In California, GOP Sen. Pete Wilson has raised $12 million--more money than any other Senate candidate in the country--but his lead over Lt. Gov. Leo T. McCarthy has not significantly improved. With Wilson's funds starting to dwindle, the race could turn into a bitter publicity battle over the next two weeks. Any misstep by Wilson could make the race a toss-up.

Connecticut's Lowell Weicker, the most liberal Republican in Congress, faces opposition from State Attorney General Joseph Lieberman, a moderate-liberal Democrat backed by a weird combination of political forces. Even National Review Editor William F. Buckley--who can't stand Weicker--supports the Democrat in what may be the best modern example of politics making strange bedfellows. Lieberman is running even with veteran Weicker in the polls, but even if the incumbent loses, conservative Republicans won't be too upset.

Two races which Democratic challengers should win are in Nebraska and Nevada. Sen. David K. Karnes (R-Neb.) who was appointed to the post following the death of Sen. Edward Zorinski, is trailing popular former Gov. Robert Kerrey by a significant margin. And Sen. Chic Hecht (R-Nev.), who was voted one of the least effective senators by Washingtonian magazine, and was considered a re-election long-shot from the start, will probably fall to Democratic Gov. Dick Bryan in a close race.

IN the races for the six open seats, left by three retiring senators from each party, U.S. Rep. James Jeffords (R-Vt.) is expected to move to the upper house, while Democrat Charles S. Robb should win the Virginia seat, formerly held by a Republican. The four other open races--in Florida, Wisconsin, Washington and Mississippi--feature the closest battles.

U.S. Rep. and House Minority Whip Trent Lott (R-Miss.) will likely hold onto a slim lead in Mississippi, and Democrat Herbert Kohl, who has financed his campaign primarily out of his own pockets, will probably get the nod to replace Sen. William Proxmire in Wisconsin. The other two races--between Rep. Connie Mack III (R) and Rep. Buddy MacKay (D) in Florida and between Rep. Mike Lowry (D) and former Sen.
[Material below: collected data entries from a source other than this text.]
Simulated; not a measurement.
{"formula": "MgIrF6", "space_group": "R-3", "property": "magnetic ordering temperature, exchange couplings and magnons", "method": {"name": "r²SCAN fit to collinear orders' energies, with a classical Monte Carlo", "program": "The DFT code and UppASD 6.0.2", "known_error": "On insulators in our tests, it came within a quarter of the measured ordering temperature for 8 of 17, and was mostly too high."}, "notes": ["These values belong to the calculated collinear order, which may well not be the real one, and another order would have others.", "The couplings are from the energies of collinear orders, with the relaxed crystal held. 18 runs were made, in cells of up to 32 atoms. The k-meshes have 48 to 108 points.", "The Curie–Weiss temperature is much rougher than an ordering temperature, and can have the wrong sign where couplings compete.", "A coupling's neighbours are the number of such pairs that an atom of its first site has, on average.", "With the same couplings, quantum spins S would have mean-field and Curie–Weiss temperatures (S + 1)/S times as large as these classical ones.", "The values leave out spin–orbit coupling.", "The remaining notes are on the crystal's structure and ground state.", "With spin–orbit coupling a gap in r²SCAN is usually too narrow, so it needn't be nearer the real one than the gap without.", "The magnetic orders were compared without spin–orbit coupling, which is strong on Ir, and can change which is lowest.", "r²SCAN can choose the wrong magnetic order, or give one to a crystal that really has none."], "caution": "The crystal's structure or ground state is in some doubt; see the notes after the results.", "values": {"curie_temperature_K": 0.54, "mean_field_temperature_K": 0.85, "curie_weiss_temperature_K": 0.85, "model_keeps_the_order": true, "magnon_bandwidth_meV": 0.93, "spin_wave_stiffness_meV_Å2": 1.2, "exchange_stiffness_pJ_per_m": 0.0, "mean_spins_with_what_they_induce_μB": {"Ir": 1.0}, "chief_couplings": [{"pair": "Ir–Ir", "distance_Å": 5.03, "neighbours": 6, "J_meV": 0.0}, {"pair": "Ir–Ir", "distance_Å": 5.4, "neighbours": 6, "J_meV": 0.04}, {"pair": "Ir–Ir", "distance_Å": 7.38, "neighbours": 6, "J_meV": -0.01}, {"pair": "Ir–Ir", "distance_Å": 8.7, "neighbours": 6, "J_meV": 0.0}]}, "structure": {"cell": {"a": 5.025, "c": 13.673}, "sites": [["Mg", "3a", 0, 0, 0], ["Ir", "3b", 0, 0, 0.5], ["F", "18f", 0.0059, 0.3696, 0.2498]], "relaxed_in": "r²SCAN", "starting_structure": "a calculated one, made by putting other elements into a structure from the Materials Project or the Crystallography Open Database and relaxing it with the learned potential PET-OMat"}, "ground_state": {"method": "r²SCAN", "program": "dft", "energy_above_hull_meV_per_atom": 0, "magnetic_order": "ferromagnetic", "kind_of_order_is_decided_in_this_method": false}, "notes_on_the_results": {"notes": ["They are fitted to E = −Σ J e·e over pairs of unit vectors, so a positive J favours parallel spins. There are 6 couplings, out to 8.9 Å, which take in those of longer bonds. Of the couplings, 2 are too small to tell from none, and taken as none. The fit misses the energies by 0.00 meV per spin, where those energies span 0.23 meV per spin.", "All of one atom's couplings add up to: Ir +0.22 meV.", "In the model this order is stable against every small turn, so no spiral, canting or other order lies lower.", "The magnons are from linear spin-wave theory without anisotropy. Their stiffness is the geometric mean of three principal values that run from 0.60 to 4.8 meV Å².", "The remaining notes are on the crystal's structure and ground state.", "The magnetic order is undecided, since the lowest states are too close to rank with confidence.", "The gap depends on the order: in r²SCAN and on the same k-points, another state, with opposed spins and no net moment, has a gap that is 0.06 eV wider.", "Without a U, the gap in r²SCAN of a compound with moments on an open d shell can be several times too narrow.", "Spin–orbit coupling takes the ground state's largest spin moment from 0.52 to 0.31 μB."]}, "run_times": {"this_property": ["r²SCAN single point, 2 runs (16 atoms, 108 k-points, spin-polarised): 13 to 14 s each on 4 vCPUs (AMD EPYC).", "r²SCAN single point, 16 runs (spin-polarised): from 8 s (16 atoms, 90 k-points) to 31 s (32 atoms, 60 k-points) on 16 vCPUs (AMD EPYC), summing to 4.4 min.", "UppASD, classical Heisenberg Monte Carlo temperature scan with the model's ground state and spin waves (1 spin and 12 couplings per cell, supercells of some thousands of spins): 22 s on 16 vCPUs (AMD EPYC).", "Together these used 78 vCPU-minutes."]}}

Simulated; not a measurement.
{"material": "amorphous Sb₁₀Ge₇Se₈₃", "family": "selector and phase-change alloys", "design": {"base": "Se", "second": "Sb", "second_percent": 10, "third": "Ge", "third_percent": 7, "fourth": null, "fourth_percent": 0}, "nominal_atomic_percent": {"Ge": 7.0, "Sb": 10.0, "Se": 83.0}, "method": "A learned potential (a NEP) cooled 6 melts of about 100 atoms (starting temperature 1200 K) at 0.7 K/ps, under 0.3 GPa, and another, PET-MAD, annealed them. r²SCAN+rVV10 then relaxed each glass's atoms and volume at 0 K. The melts were cooled under a load, which was chosen to bring six trial glasses near their measured densities. So fast a quench leaves more disorder than a real glass has, and the composition may really crystallise or unmix. VASP then calculated the cells in r²SCAN+rVV10 at one k-point, without spin. A cell counts as relaxed if no force is over 0.15 eV/Å. A learned potential proposes how the ions follow a strain or a field, and directions in which it slides are pinned. That can leave one cell's modulus a fifth too high. The moduli are Voigt's averages, an upper bound. Neighbours are counted within 0.4 Å of the sum of their covalent radii but not across four-membered rings, and their means are over the atoms. The mean bond length averages each kind of bond's median. The formation energy is from the elements' crystals and molecules, whose runs had their own cutoff and k-meshes, with no correction. The electrons' responses are plain r²SCAN's. The spectrum is of independent electrons on a finer mesh, with the empty bands raised by HSE06's shift. Tauc's line is fitted where α is 100,000 to 400,000 per cm. The index is at 1550 nm, from that spectrum alone. The index leaves out the defects' absorption, below the Tauc gap or under 0.25 eV in r²SCAN. A nearly gapless cell's index can be a fifth from the others'.", "check_against_measurements": {"summary": "Against measurements on chalcogenide films and glasses, this method's mean error, and its root-mean-square error in a change, were: density 3% low and 4% (32 cases, and 1 with no value); Young's modulus 14% low and 20% (32 cases); index 7% high and 11% (18 cases); dielectric constant κ 4% high and 24% (8 cases, and 2 with no value); Tauc gap 22% low and 29% (27 cases). Over amorphous materials of all sorts, they were 1% high and 2% for 50 bond lengths, and 1% high and 13% for 53 coordination numbers. Between like materials the Tauc gap did no better than predicting no change. There were too few cases to judge dielectric constant κ. No formation energy or thermal conductivity was compared.", "properties": {"density": {"bar": "met", "least_change_taken_as_resolved": "10%"}, "Young's modulus": {"bar": "missed, with an error in a change of 20%, against a bar of 13% and 44% for predicting no change", "least_change_taken_as_resolved": "22%"}, "refractive index": {"bar": "missed, with an error in a change of 11%, against a bar of 3.5% and 22% for predicting no change", "least_change_taken_as_resolved": "13%"}, "mean bond length": {"bar": "missed, with an error in a change of 2.7% among films, against a bar of 2% and 22% for predicting no change", "least_change_taken_as_resolved": "4%"}, "mean coordination number": {"bar": "missed, with an error in a change of 13% (15% among films), against a bar of 10% and 69% for predicting no change", "least_change_taken_as_resolved": "17%"}}, "failed": {"Tauc gap, between like materials": "an error in a change of 29%, against a bar of 9% and 24% for predicting no change"}}, "remarks": ["Tauc's line is fitted to the cells' mean r²SCAN spectrum of independent electrons, raised by that much, where α is 100,000 to 400,000 cm⁻¹."], "density_g_per_cm3": {"mean": 4.478, "standard_error": 0.022, "cells": 6}, "youngs_modulus_gpa": {"mean": 13.931, "standard_error": 0.734, "cells": 6}, "refractive_index": {"mean": 2.786, "standard_error": 0.015, "cells": 4}, "tauc_gap_ev": {"mean": 1.39, "standard_error": 0.028, "cells": 4}, "mean_coordination": {"mean": 2.253, "standard_error": 0.014, "cells": 6}, "mean_bond_length_angstrom": {"mean": 2.444, "standard_error": 0.003, "cells": 6}, "formation_energy_ev_per_atom": {"mean": -0.027, "standard_error": 0.003, "cells": 6}, "reuss_lower_bound_on_youngs_modulus_gpa": 12.576, "neighbours": {"Ge": {"Se": {"number": 4.0, "median_distance_angstrom": 2.386}}, "Sb": {"Se": {"number": 3.183, "median_distance_angstrom": 2.634}}, "Se": {"Ge": {"number": 0.337, "median_distance_angstrom": 2.386}, "Sb": {"number": 0.384, "median_distance_angstrom": 2.634}, "Se": {"number": 1.273, "median_distance_angstrom": 2.361}}}, "spectrum": {"note": "Near and below the gap it includes the defect states that so fast a quench leaves.", "photon_energy_ev": [0.4, 0.9, 1.4, 1.9, 2.4, 2.9, 3.4, 3.9, 4.4], "epsilon_2": [0.0, 2.128, 0.762, 1.743, 4.898, 7.165, 8.225, 8.407, 8.259]}, "notes_on_the_results": {"remarks": ["Cell 1 gave no response to a field. Its gap in r²SCAN is under 0.25 eV, which is too narrow for a finite field.", "Cell 2 gave no response to a field. Its gap in r²SCAN is under 0.25 eV, which is too narrow for a finite field.", "Cell 3 gave no response to a field. Its gap in r²SCAN is under 0.25 eV, which is too narrow for a finite field.", "HSE06's highest filled and lowest empty levels at Γ, which may be a defect's, lie 0.20, 0.22, 0.23, 1.54 eV apart in the cells. It puts the six levels on each side of the gap 0.49 eV further apart, on average, than r²SCAN does.", "The cells' own indices are 2.794, 2.746, 2.818, 2.785, and those cells' mean density is 4.461 g/cm³."]}, "run_times": ["melt and quench on a learned NEP in LAMMPS, and an anneal on PET-MAD-S 1.6, 6 runs (100 atoms): 1,189 to 1,244 s each on 4 vCPUs (AMD EPYC).", "r²SCAN+rVV10 relaxation in VASP, 6 runs (100 atoms): 916 to 5,531 s each on 16 vCPUs (AMD EPYC).", "r²SCAN response to a field in VASP, with no result, 3 runs: 84 to 139 s each on 16 vCPUs (AMD EPYC, Intel Xeon).", "r²SCAN+rVV10 elastic constants in VASP, 6 runs (100 atoms): 688 to 1,558 s each on 16 vCPUs (AMD EPYC, Intel Xeon).", "HSE06 levels in VASP, 4 runs (100 atoms): 169 to 1,362 s each on 16 vCPUs (AMD EPYC, Intel Xeon).", "r²SCAN optical spectrum in VASP, 4 runs (100 atoms): 477 to 900 s each on 16 vCPUs (AMD EPYC).", "r²SCAN response to a field in VASP (100 atoms): 1,349 s on 16 vCPUs (Intel Xeon).", "r²SCAN+rVV10 force constants in VASP (100 atoms): 732 s on 16 vCPUs (AMD EPYC)."]}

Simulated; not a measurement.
{"formula": "Np2O2Se", "space_group": "P-3m1", "property": "effective masses", "method": {"name": "r²SCAN without spin–orbit coupling or phonons, as the bare bands' conductivity masses, averaged over each edge's carriers at 300 K", "program": "The DFT code and BoltzTraP2 26.3.1"}, "notes": ["A carrier's mass is the harmonic mean over directions.", "The distance to the next band is the least at one k-point, among the states within 0.1 eV of the edge.", "The masses are averaged over magnetic domains.", "The moments are held in their order, which a real crystal may have lost at 300 K. Another order, even of nearly the same energy, can halve or double a heavy mass.", "In reality an actinide's 5f bands are much changed by spin–orbit coupling and by correlation, which are left out, so the figures for any edge that is made of them are only a rough guide.", "The remaining notes are on the crystal's structure and ground state.", "A partly filled 5f shell has several states in r²SCAN, and a calculation can end in one that is up to 0.1 eV per atom above the lowest, with another gap and another ranking of the magnetic orders.", "The ground state's moments on neptunium are the spins alone, without the orbital moments that spin–orbit coupling brings. The real moments on neptunium, and their order, may be quite different, or they may vanish.", "r²SCAN puts the filled 5f levels of neptunium too high and the empty ones too low, so the real gap may be much wider than r²SCAN's, as it was by 1.5 to 2 eV in our tests of three dioxides.", "With spin–orbit coupling a gap in r²SCAN is usually too narrow, so it needn't be nearer the real one than the gap without.", "r²SCAN can choose the wrong magnetic order, or give one to a crystal that really has none."], "caution": "Some of these results are doubtful; see the notes after them.", "structure": {"cell": {"a": 3.962, "c": 7.075}, "sites": [["Np", "2d", "1/3", "2/3", 0.2875], ["O", "2d", "1/3", "2/3", 0.6236], ["Se", "1a", 0, 0, 0]], "relaxed_in": "r²SCAN", "starting_structure": "a calculated one from the Alexandria database"}, "values": {"electron_mass_mₑ": 1.5, "electron_masses_by_direction_mₑ": {"in the ab plane": 1.2, "along c": 3.4}, "electron_density_of_states_mass_mₑ": 2.5, "effective_density_of_conduction_states_at_300_K_per_cm3": 1e+20, "distance_to_the_next_conduction_band_of_its_spin_eV": 0.12, "hole_mass_mₑ": 6.2, "hole_masses_by_direction_mₑ": {"in the ab plane": 5.2, "along c": 9.7}, "hole_density_of_states_mass_mₑ": 14, "effective_density_of_valence_states_at_300_K_per_cm3": 1.3e+21, "distance_to_the_next_valence_band_of_its_spin_eV": 0.0}, "ground_state": {"method": "r²SCAN", "program": "dft", "energy_above_hull_meV_per_atom": 0, "magnetic_order": "antiferromagnetic", "kind_of_order_is_decided_in_this_method": false}, "notes_on_the_results": {"notes": ["The gap of these bands, 0.92 eV, is well under HSE06's, 1.97, so their edges may be other states than the real ones, or have other shapes.", "The magnetic cell is twice as large as the crystal's primitive cell. That folds the bands, so the next band can be the same one, brought from another wavevector.", "The remaining notes are on the crystal's structure and ground state.", "In its magnetic order, a distortion strains the crystal by up to 0.4% and shifts atoms by up to 0.02 Å, which is averaged out in the structure that is given.", "Its orders lie further apart than couplings of spins could put them, mostly by their fillings of the 5f orbitals, so the order is in doubt."], "on_the_method": {"known_error": "We have no test on magnets or on bands as narrow as its holes', whose masses depend strongly on the functional, and whose real carriers often hop as small polarons."}}, "run_times": {"this_property": ["r²SCAN single point with band energies, 6 runs (10 atoms, 192 k-points, spin-polarised): from 71 s (bands at 80 k-points) to 3.3 min (bands at 265 k-points) on 16 vCPUs, summing to 12 min.", "BoltzTraP2, band interpolation and Boltzmann transport (10 atoms, 20 bands, 607 irreducible k-points): 12 s on 4 vCPUs (AMD EPYC).", "Together these used 3.1 vCPU-hours."]}}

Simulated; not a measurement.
{"formula": "Tm15S22", "space_group": "C2/m", "property": "electric field gradients and quadrupole couplings", "method": {"name": "r²SCAN", "program": "our DFT code", "known_error": "In our tests on 74 crystals, 83 quadrupole couplings of various elements lay typically 10% from the measured ones, and within 25% four times in five, though small ones can be far off."}, "notes": ["The gradients are for atoms at rest. Vzz is the tensor's principal value of largest size. A coupling is the size of eQVzz/h, for the isotope's tabulated quadrupole moment Q (Stone, IAEA, INDC(NDS)-0833, 2021). A site's number counts its element's sites in the structure's order.", "In our tests on five metals of lanthanides with 4f in the core, each relaxed in both codes, our DFT code's and VASP's gradients at atoms other than the lanthanide and Pt differed by up to a quarter, and small ones and their asymmetries by more.", "Any hyperfine field from the 4f moments of Tm is left out.", "The remaining notes are on the crystal's structure and ground state.", "Tm is calculated as trivalent, with its 4f electrons held in the core, so their moment and levels are left out. Its PAW file is pslibrary's, regenerated with an added f projector that was set by agreement with VASP."], "caution": "Some of these results are doubtful; see the notes after them.", "structure": {"cell": {"a": 38.459, "b": 3.834, "c": 11.136, "beta": 90.78}, "sites": [["Tm", "2a", 0, 0, 0], ["Tm", "4i", 0.0684, 0, 0.3575], ["Tm", "4i", 0.1053, 0, 0.0121], ["Tm", "4i", 0.2015, 0, 0.9451], ["Tm", "4i", 0.2657, 0, 0.3536], ["Tm", "4i", 0.343, 0, 0.6924], ["Tm", "4i", 0.3662, 0, 0.3402], ["Tm", "4i", 0.4598, 0, 0.2709], ["S", "4i", 0.0068, 0, 0.2388], ["S", "4i", 0.0906, 0, 0.7536], ["S", "4i", 0.1333, 0, 0.4626], ["S", "4i", 0.1668, 0, 0.1512], ["S", "4i", 0.1864, 0, 0.6933], ["S", "4i", 0.2551, 0, 0.121], ["S", "4i", 0.2798, 0, 0.5927], ["S", "4i", 0.3525, 0, 0.0908], ["S", "4i", 0.4067, 0, 0.7928], ["S", "4i", 0.4478, 0, 0.4975], ["S", "4i", 0.4511, 0, 0.0294]], "relaxed_in": "r²SCAN", "starting_structure": "a measured one from the Crystallography Open Database"}, "values": {"sites": {"Tm1": {"Vzz_1e21_V_per_m2": null}, "Tm2": {"Vzz_1e21_V_per_m2": null}, "Tm3": {"Vzz_1e21_V_per_m2": null}, "Tm4": {"Vzz_1e21_V_per_m2": null}, "Tm5": {"Vzz_1e21_V_per_m2": null}, "Tm6": {"Vzz_1e21_V_per_m2": null}, "Tm7": {"Vzz_1e21_V_per_m2": null}, "Tm8": {"Vzz_1e21_V_per_m2": null}, "S1": {"Vzz_1e21_V_per_m2": 1.1, "asymmetry": 0.88, "Vzz_axis": "towards a neighbouring Tm", "isotope": "33S", "quadrupole_coupling_size_MHz": 1.84, "highest_NQR_line_MHz": 1.03}, "S2": {"Vzz_1e21_V_per_m2": -2.43, "asymmetry": 0.46, "Vzz_axis": "at 66° to its shortest bond (to Tm)", "isotope": "33S", "quadrupole_coupling_size_MHz": 4.07, "highest_NQR_line_MHz": 2.11}, "S3": {"Vzz_1e21_V_per_m2": -3.23, "asymmetry": 0.09, "Vzz_axis": "along a", "isotope": "33S", "quadrupole_coupling_size_MHz": 5.43, "highest_NQR_line_MHz": 2.72}, "S4": {"Vzz_1e21_V_per_m2": 1.92, "asymmetry": 0.97, "Vzz_axis": "at 58° to its shortest bond (to Tm)", "isotope": "33S", "quadrupole_coupling_size_MHz": 3.23, "highest_NQR_line_MHz": 1.85}, "S5": {"Vzz_1e21_V_per_m2": -2.52, "asymmetry": 0.58, "Vzz_axis": "along c (towards a neighbouring Tm)", "isotope": "33S", "quadrupole_coupling_size_MHz": 4.23, "highest_NQR_line_MHz": 2.23}, "S6": {"Vzz_1e21_V_per_m2": 1.41, "asymmetry": 0.16, "Vzz_axis": "along a", "isotope": "33S", "quadrupole_coupling_size_MHz": 2.37, "highest_NQR_line_MHz": 1.19}, "S7": {"Vzz_1e21_V_per_m2": 0.96, "asymmetry": 0.71, "Vzz_axis": "at 47° to its shortest bond (to Tm)", "isotope": "33S", "quadrupole_coupling_size_MHz": 1.62, "highest_NQR_line_MHz": 0.874}, "S8": {"Vzz_1e21_V_per_m2": -2.82, "asymmetry": 0.34, "Vzz_axis": "at 82° to its shortest bond (to Tm)", "isotope": "33S", "quadrupole_coupling_size_MHz": 4.73, "highest_NQR_line_MHz": 2.41}, "S9": {"Vzz_1e21_V_per_m2": -3.73, "asymmetry": 0.01, "Vzz_axis": "towards a neighbouring Tm", "isotope": "33S", "quadrupole_coupling_size_MHz": 6.26, "highest_NQR_line_MHz": 3.13}, "S10": {"Vzz_1e21_V_per_m2": 1.87, "asymmetry": 0.66, "Vzz_axis": "at 63° to its shortest bond (to Tm)", "isotope": "33S", "quadrupole_coupling_size_MHz": 3.14, "highest_NQR_line_MHz": 1.68}, "S11": {"Vzz_1e21_V_per_m2": -3.74, "asymmetry": 0.06, "Vzz_axis": "along c (towards a neighbouring Tm)", "isotope": "33S", "quadrupole_coupling_size_MHz": 6.27, "highest_NQR_line_MHz": 3.14}}}, "ground_state": {"method": "r²SCAN", "program": "our DFT code", "energy_above_hull_meV_per_atom": 13, "magnetic_order_without_4f_moments": "none"}, "notes_on_the_results": {"notes": ["In 10²¹ V/m², Vzz comes out as −7.43 (asymmetry 0.15) at Tm1, +6.32 (asymmetry 0.41) at Tm2, +2.49 (asymmetry 0.48) at Tm3, −10.2 (asymmetry 0.19) at Tm4, −6.07 (asymmetry 0.44) at Tm5, +4.43 (asymmetry 0.99) at Tm6, −8.07 (asymmetry 0.86) at Tm7 and −9.3 (asymmetry 0.29) at Tm8. That isn't given as a value, since the 4f electrons are frozen as a round shell, which leaves out their own gradient.", "By Löwdin's projections, S11's p orbital along the axis of Vzz holds 1.63 electrons, and the two across it 1.57 each on average; S3's p orbital along the axis of Vzz holds 1.64 electrons, and the two across it 1.58 each on average; S9's p orbital along the axis of Vzz holds 1.64 electrons, and the two across it 1.58 each on average. These counts move charge from anions to cations, so they compare only between sites with like neighbours, and to about 0.03 electron. In our tests an imbalance of under 0.2 electron followed the gradient poorly.", "Where the asymmetry is near 1, Vzz's sign and axis say little.", "The remaining notes are on the crystal's structure and ground state.", "The ground state's Fermi level lies about 0.6 eV above a gap of about 1.4 eV, with 1 electron between them for every 37 atoms."]}, "run_times": {"this_property": ["Our DFT code, r²SCAN single point with electric field gradients, 2 runs (37 atoms): 17 s (75 k-points) and 31 s (160 k-points) on 16 vCPUs (AMD EPYC).", "Our DFT code, r²SCAN single point (37 atoms, 160 k-points): 56 s on 16 vCPUs (AMD EPYC).", "Together these used 28 vCPU-minutes."]}}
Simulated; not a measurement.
{"formula": "MnAlTeO6", "space_group": "C2/c", "property": "surface energy and band edges", "of": {"face": "(0 2 1)", "termination": "0.5 O (out of AlO), with half a plane of Mn at 0.40 Å, O at 0.48 Å, AlO0.5 (out of AlO) at 0.82 Å and O at 1.35 Å beneath it as cut"}, "method": {"name": "r²SCAN+U (U = 1.7 eV on Mn) on a slab", "program": "dft"}, "notes": ["The cut isn't flat, but goes round some atoms.", "The cut breaks 8.4 Mn–O (1.97 to 2.25 Å), 6.3 Al–O (1.92 Å) and 2.1 Te–O (1.93 Å) bonds per nm², for the two new faces together.", "In the slab, the orbitals that have a U started from the crystal's own filling. The free atoms were slightly shaken. The outer ions' other fillings weren't searched, and one may lie lower.", "The slab is bare and stoichiometric. A learned potential (PET-OMat) chose its cut and starting positions, from which r²SCAN+U relaxed it.", "The values leave out spin–orbit coupling.", "The remaining notes are on the crystal's structure and ground state.", "In our tests on oxides, the gap in r²SCAN with a U missed measured ones by 0.5 eV on average, and was about as often too wide as too narrow.", "r²SCAN+U can choose the wrong magnetic order, or give one to a crystal that really has none.", "With a U, an order of the d orbitals can distort a crystal far more than it really does."], "caution": "Some of these results are doubtful; see the notes after them.", "structure": {"cell": {"a": 4.894, "b": 8.628, "c": 8.784, "beta": 91}, "sites": [["Mn", "4a", 0, 0, 0], ["Al", "4e", 0, 0.3187, 0.25], ["Te", "4e", 0, 0.6523, 0.25], ["O", "8f", 0.1567, 0.4852, 0.3679], ["O", "8f", 0.1704, 0.1581, 0.3714], ["O", "8f", 0.1854, 0.1921, 0.8629]], "relaxed_in": "r²SCAN+U (U = 1.7 eV on Mn)", "starting_structure": "a calculated one from the Alexandria database", "slab": {"atoms": 108, "thickness_A": 11.6, "surface_cell": {"a": 4.89, "b": 19.57, "gamma": 89.1}}}, "values": {"surface_energy_J_per_m2": null, "ionisation_energy_eV": null, "electron_affinity_eV": null}, "ground_state": {"method": "r²SCAN+U", "program": "dft", "energy_above_hull_meV_per_atom": 81, "magnetic_order": "ferromagnetic"}, "notes_on_the_results": {"notes": ["The slab, or the cell that it's set against, may not have kept the crystal's state of spins and orbitals. So its figures are unreliable, and none is given as a value.", "The remaining notes are on the crystal's structure and ground state.", "The crystal's relaxation began in space group P-31c with 18 atoms in the primitive cell, and didn't keep that symmetry."], "on_the_method": {"known_error": "None applies, since it gives no value."}}, "run_times": {"this_property": ["The learned potential PET-OMat, first guess at the structure, which DFT may not use (36 atoms): 12 s on 4 vCPUs (AMD EPYC).", "The learned potential PET-OMat, screening and relaxations of candidate slabs, 6 runs: from 9 s (at most 96 atoms) to 11 min (at most 200 atoms, 11 faces) on 16 vCPUs, summing to 23 min.", "r²SCAN+U relaxation in a fixed cell, 7 runs (spin-polarised): from 2.5 min (72 atoms, 15 k-points, cell with vacuum, 9 steps) to 15 min (108 atoms, 10 k-points, cell with vacuum, 7 steps) on 16 vCPUs, summing to 39 min.", "r²SCAN+U single point, 8 runs (spin-polarised): from 17 s (36 atoms, 96 k-points) to 9.5 min (108 atoms, 24 k-points, cell with vacuum) on 16 vCPUs, summing to 18 min.", "r²SCAN+U single point with band energies, 2 runs (spin-polarised): 5 s (18 atoms, 108 k-points, bands at 1 k-point) and 4.3 min (108 atoms, 24 k-points, bands at 29 k-points, cell with vacuum) on 16 vCPUs (AMD EPYC).", "r²SCAN+U single point with band energies (18 atoms, 48 k-points, bands at 1 k-point, spin-polarised): 26 s on 4 vCPUs (Intel Xeon).", "HSE06 single point with band energies (18 atoms, 48 k-points, bands at 2 k-points, spin-polarised): 68 s on 16 vCPUs (Intel Xeon).", "HSE06 single point, unfinished (72 atoms, 8 k-points, spin-polarised, cell with vacuum): 20 h on 16 vCPUs (AMD EPYC).", "Together these used 343 vCPU-hours.", "These runs were for 3 cuts of its faces together."]}}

Slade Gorton (R) in Washington--are too close to call.

For the Republicans to regain control of the Senate, they must take five of the six open seats, hold onto all their incumbents (including Weicker, Karnes and Hecht) and pick off Lautenberg and Metzenbaum. This will give the GOP a 50-50 tie in the upper house, which could be broken by the vote of Vice President Dan Quayle, assuming that a Republican is elected to fill Quayle's seat in Indiana.

But all that is highly unlikely. Right now it looks like the Democrats will hold off the challenges to their incumbents, beat Hecht and Karnes and at least split the open seats. This result will still increase the Democratic majority in the Senate to 56-44, a margin which will make life much more difficult for a President Bush and his agenda than it was for President Reagan.